- The Rockefeller Foundation is awarding a $250,000 grant to Accelerator for America to support model programs that enable job creation and infrastructure investments on the local level.
- Accelerator for America — which models itself on tech accelerators with a focus on public works — has been working with leadership in South Bend, IN; Oklahoma City; and Louisville, KY to get investments from "opportunity tax incentives" designed for low-income communities. Those cities can offer a model for others on how to take advantage of the investment provisions written into the new federal tax reform bill.
- The group has also worked with cities to push infrastructure revenue generation, including through bonds and tax measures on local ballots.
The "Opportunity Zones" provision from the Tax Cuts and Jobs Act offers certain tax incentives for investments in an "economically-distressed community," according to the Internal Revenue Service. The first set of opportunity zones, which covered 18 states, were announced by the Treasury Department in April, creating incentives for people inside and outside of those areas to invest in revitalization efforts.
Accelerator for America is trying to demystify the process for local communities, "that just as private enterprises go through new tax laws to identify and take advantage of every opportunity available to them," the group said in a statement, "so too should local governments."
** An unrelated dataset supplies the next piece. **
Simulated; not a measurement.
{"formula": "PdCu3Zn4", "space_group": "P4/mmm", "property": "relaxed structure and formation energy", "method": {"name": "r²SCAN", "program": "dft", "known_error": "On alloys and other crystals with few anions or none in our tests, it missed measured formation enthalpies by 0.05 eV per atom and volumes by 1.5% on average. Its competing phases and elements may have used any of our builds. Put on one zero, their energies agreed within 0.13 meV per atom in nine of ten, but about one magnetic run in fifty ended in another state."}, "notes": ["A learned potential took the relaxation's first steps, and DFT finished it. No distortion of lower symmetry was looked for, except any that an order of spins or orbitals brings, so the crystal may be unstable against one.", "The hull is built from a list of measured and predicted phases of these elements, in the same method. Most of those were relaxed by a learned potential and then loosely by DFT, which in a few left the potential's cell as it was.", "In our tests the cohesive energies of 22 transition metals missed by 0.4 eV per atom on average, and a compound carries its elements' errors in proportion.", "The states at the Fermi level are averaged over about 0.1 eV.", "A label such as Cu1 counts that element's sites, in the structure's order.", "The formation energy is relative to fcc Pd (ferromagnetic in r²SCAN, unlike the real metal; the moments lower that metal by about 10 meV per Pd atom), fcc Cu and hcp Zn."], "caution": "Some of these results are doubtful; see the notes after them.", "values": {"formation_energy_eV_per_atom": -0.216, "energy_above_hull_meV_per_atom": 15, "cohesive_energy_eV_per_atom": 2.93, "band_gap_eV": 0.0, "states_at_fermi_level_per_eV_per_atom": 0.27, "unenhanced_sommerfeld_coefficient_mJ_per_K2_per_mol_of_atoms": 0.64, "density_g_per_cm3": 9.0, "volume_Å3_per_atom": 12.88, "magnetic_order": "none", "dimensions_of_bonding": 3, "is_polar": false, "nearest_neighbours_Å": {"Cu–Zn": 2.53, "Pd–Zn": 2.59}, "neighbours": {"Pd": "8 Zn at 2.59 Å and 6 Cu (4 at 2.93 and 2 at 3.01 Å)", "Cu1": "8 Zn at 2.53 Å, 4 Cu at 2.93 Å and 2 Pd at 3.01 Å", "Cu2": "8 Zn at 2.59 Å, 4 Pd at 2.93 Å and 2 Cu at 3.01 Å", "Cu3": "8 Zn at 2.53 Å and 6 Cu (4 at 2.93 and 2 at 3.01 Å)", "Zn": "6 Cu (4 at 2.53 and 2 at 2.59 Å), 2 Pd at 2.59 Å and 5 Zn (1 at 2.91 and 4 at 2.93 Å)"}, "lowest_mixture_of_other_formulas": [{"formula": "Cu5Zn8", "space_group": "I-43m", "share_of_atoms": 0.513, "formation_energy_eV_per_atom": -0.126, "structure_is_from": "the Materials Project"}, {"formula": "PdZn", "space_group": "P4/mmm", "share_of_atoms": 0.25, "formation_energy_eV_per_atom": -0.596, "structure_is_from": "the Materials Project"}, {"formula": "Cu3Zn", "space_group": "Pm-3m", "share_of_atoms": 0.237, "formation_energy_eV_per_atom": -0.076, "structure_is_by_analogy": true}], "energy_above_that_mixture_meV_per_atom": 15}, "structure": {"cell": {"a": 4.14, "c": 6.012}, "sites": [["Pd", "1a", 0, 0, 0], ["Cu", "1b", 0, 0, 0.5], ["Cu", "1c", 0.5, 0.5, 0], ["Cu", "1d", 0.5, 0.5, 0.5], ["Zn", "4i", 0, 0.5, 0.2578]], "relaxed_in": "r²SCAN", "before_relaxation": {"source": "a calculated one from the Alexandria database", "space_group": "Pmma", "cell": {"a": 8.729, "b": 5.486, "c": 4.505}, "sites": [["Pd", "2a", 0, 0, 0], ["Cu", "2b", 0, 0.5, 0], ["Cu", "2e", 0.25, 0, 0.3846], ["Cu", "2f", 0.25, 0.5, 0.3725], ["Zn", "4h", 0, 0.2543, 0.5], ["Zn", "4k", 0.25, 0.2543, 0.882]]}}, "notes_on_the_results": {"notes": ["The crystal's relaxation moved far from the starting structure.", "The crystal's relaxation began in space group Pmma with 16 atoms in the primitive cell, and ended within 0.03 Å of the higher symmetry of space group P4/mmm.", "Another structure of this formula, one from Alexandria in space group I4/mmm, lies 1 meV per atom below the crystal, which counts as a tie, and has nearly the same volume.", "No lower state came from starting with parallel or opposed spins."]}, "run_times": {"relaxation_and_ground_state": ["The learned potential PET-MAD, first guess at the structure, which DFT may not use (16 atoms): 19 s on 4 vCPUs (Intel Xeon).", "r²SCAN single point, 16 runs: from 12 s (8 atoms, 294 k-points, light settings) to 55 s (16 atoms, 144 k-points, spin-polarised, light settings) on 4 vCPUs (Intel Xeon), summing to 7.4 min.", "r²SCAN single point, 10 runs: from 11 s (16 atoms, 180 k-points, spin-polarised, light settings) to 50 s (32 atoms, 96 k-points, spin-polarised, light settings) on 16 vCPUs, summing to 3.9 min.", "r²SCAN relaxation, 2 runs (16 atoms): 14 s (180 k-points, 5 steps) and 74 s (450 k-points, 12 steps) on 16 vCPUs (AMD EPYC).", "r²SCAN relaxation (8 atoms, 384 k-points, 4 steps): 24 s on 4 vCPUs (Intel Xeon).", "r²SCAN single point with band energies (8 atoms, 490 k-points, bands at 207 k-points): 29 s on 4 vCPUs (Intel Xeon).", "Together these used 2.0 vCPU-hours."]}}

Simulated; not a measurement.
{"formula": "LaPdIn5", "space_group": "P4/mmm", "property": "relaxed structure and formation energy", "method": {"name": "r²SCAN", "program": "dft", "known_error": "On alloys and other crystals with few anions or none in our tests, it missed measured formation enthalpies by 0.05 eV per atom and volumes by 1.5% on average. Its competing phases and elements may have used one too. Put on one zero, their energies agreed within 0.13 meV per atom in nine of ten, but about one magnetic run in fifty ended in another state."}, "notes": ["A learned potential took the relaxation's first steps, and DFT finished it. No distortion of lower symmetry was looked for, except any that an order of spins or orbitals brings, so the crystal may be unstable against one.", "The hull is built from a list of measured and predicted phases of these elements, in the same method. Most of those were relaxed by a learned potential and then loosely by DFT, which in a few left the potential's cell as it was.", "In our tests the cohesive energies of 22 transition metals missed by 0.4 eV per atom on average, and a compound carries its elements' errors in proportion.", "The states at the Fermi level are averaged over about 0.1 eV.", "A label such as In1 counts that element's sites, in the structure's order.", "Our list of phases has no other structure of this formula, so none was compared."], "values": {"formation_energy_eV_per_atom": -0.565, "energy_above_hull_meV_per_atom": 0, "cohesive_energy_eV_per_atom": 3.43, "band_gap_eV": 0.0, "states_at_fermi_level_per_eV_per_atom": 0.41, "unenhanced_sommerfeld_coefficient_mJ_per_K2_per_mol_of_atoms": 0.98, "density_g_per_cm3": 7.87, "volume_Å3_per_atom": 24.71, "magnetic_order": "none", "dimensions_of_bonding": 3, "is_polar": false, "nearest_neighbours_Å": {"Pd–In": 2.81, "In–In": 2.99, "La–In": 3.33}, "neighbours": {"La": "12 In (8 at 3.33 and 4 at 3.37 Å)", "Pd": "8 In at 2.81 Å [cube]", "In1": "8 In at 3.33 Å and 4 La at 3.37 Å [cuboctahedron]", "In2": "2 Pd at 2.81 Å, 7 In (1 at 2.99, 2 at 3.33 and 4 at 3.37 Å) and 2 La at 3.33 Å"}, "shortest_distances_of_other_pairs_Å": {"La–Pd": 3.82}, "lowest_mixture_of_other_formulas": [{"formula": "La2PdIn8", "space_group": "P4/mmm", "share_of_atoms": 0.673, "formation_energy_eV_per_atom": -0.577, "structure_is_by_analogy": true}, {"formula": "Pd3In7", "space_group": "Im-3m", "share_of_atoms": 0.204, "formation_energy_eV_per_atom": -0.458, "structure_is_from": "the Materials Project"}, {"formula": "LaPdIn4", "space_group": "Cmcm", "share_of_atoms": 0.122, "formation_energy_eV_per_atom": -0.636, "structure_is_by_analogy": true}], "energy_above_that_mixture_meV_per_atom": -5}, "structure": {"cell": {"a": 4.759, "c": 7.636}, "sites": [["La", "1a", 0, 0, 0], ["Pd", "1b", 0, 0, 0.5], ["In", "1c", 0.5, 0.5, 0], ["In", "4i", 0, 0.5, 0.3044]], "relaxed_in": "r²SCAN", "before_relaxation": {"source": "a calculated one from the Alexandria database", "space_group": "P4/mmm", "cell": {"a": 4.799, "c": 7.638}, "sites": [["La", "1a", 0, 0, 0], ["Pd", "1b", 0, 0, 0.5], ["In", "1c", 0.5, 0.5, 0], ["In", "4i", 0, 0.5, 0.3019]]}}, "notes_on_the_results": {"notes": ["The formation energy is relative to double hcp La, fcc Pd (ferromagnetic in r²SCAN, unlike the real metal; the moments lower it by about 10 meV per atom) and tetragonal In.", "The relaxed crystal is itself among the listed phases, one from Alexandria.", "No moments survive from a start with parallel spins."]}, "run_times": {"relaxation_and_ground_state": ["The learned potential PET-MAD, first guess at the structure, which DFT may not use (7 atoms): 12 s on 4 vCPUs (AMD EPYC).", "r²SCAN single point, 4 runs (7 atoms): from 8 s (192 k-points, light settings) to 14 s (192 k-points, spin-polarised, light settings) on 4 vCPUs (AMD EPYC), summing to 45 s.", "r²SCAN relaxation (7 atoms, 216 k-points, 5 steps): 16 s on 4 vCPUs (AMD EPYC).", "r²SCAN single point with band energies (7 atoms, 256 k-points, bands at 144 k-points): 25 s on 4 vCPUs (AMD EPYC).", "Together these used 6.5 vCPU-minutes."]}}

Accelerator CEO Rick Jacobs said in a statement that his group is "working on a new dynamic to make national change that’s driven community-by-community, and real change is only possible when everyone is part of and benefits from it." The group’s advisory board is led by Los Angeles Mayor Eric Garcetti.
Rockefeller Foundation has thrown money behind the development of cities as economic engines, especially through its 100 Resilient Cities network to work on infrastructure and technology development. The new grant will help further that mission by making cities the root of economic development, especially around infrastructure development at a time when federal investments can be scarce.